Lady Gaga on stage

Lady Gaga at Lollapalooza 2010. Photo by Flickr user Original Natvanya.

A Lady Gaga concert is one of the biggest spectacles in the music world. Massive set pieces, pounding pop melodies and flashy dancers in an endless array of bizarre costumes — the whole thing is designed to be the best experience imaginable for a music fan. Unless you’re a photographer.

Gaga has landed on the wrong side of concert photographers everywhere after recently demanding that they surrender the copyright of any photos taken at her performances. Yes, you heard right.

TBD.com photographer Jay Wescott has published a release form he was given by Gaga’s camp which states that any photograph taken at a Lady Gaga show becomes the property of Lady Gaga. Copyright laws currently say that a photographer owns their image as soon as they snap the photo, so you can imagine how Gaga’s demand has set off a firestorm among professional concert photographers.

“It’s utterly disrespectful of the time, the effort and the creativity of the photographer,” concert photographer and intellectual property lawyer David Atlas told Rolling Stone. But it’s not the major media outlets who are feeling the hurt — it’s the photographers from smaller publications who are struggling to make it.

“Typically the person who has the least leverage gets the worst release,” Atlas says. “Maybe there’s a photographer that she likes who won’t have to sign the release form, but the people who get paid $125 to hang out for four hours at a concert have to sign this release. So on top of getting paid very little, they have no ongoing revenue stream from these photos whatsoever.”

Of course, this is not a new practice. Artists have long been wary of having their image distributed without supervision, and will go to great lengths to restrict who is allowed to take their picture and what they’re allowed to do with it.
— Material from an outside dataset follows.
Computed values

rev-vdW-DF2 predicts that solid Fe(C8H18N)2 (C8H18N has SMILES CC(C)(C)[N-]C(C)(C)C) (molecular solid, space group P212121, 4 formula units in the primitive cell) (remark: the crystal's structure is less sure, from a coarse mesh) has an average length of the Fe–N bonds of 1.875 Å, a shortest intermolecular carbon–hydrogen contact distance of 2.77 Å, a shortest nonbonded H...H distance between molecules of 2.26 Å and a shortest nonbonded C...C distance between molecules of 3.55 Å.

Some artists — Foo Fighters and Beastie Boys have been named — will force photographers to sign contracts turning over their images before they’re even allowed inside the concert.

So who’s at fault here? Are photographers at the bottom of the barrel being forced to stay at the bottom? As for Lady Gaga, we know she cares about photography as an art form (check out her work with Polaroid), but this latest incident isn’t making her any friends. So is Gaga genuinely trying to protect her intellectual property, or is the queen of pop just being greedy?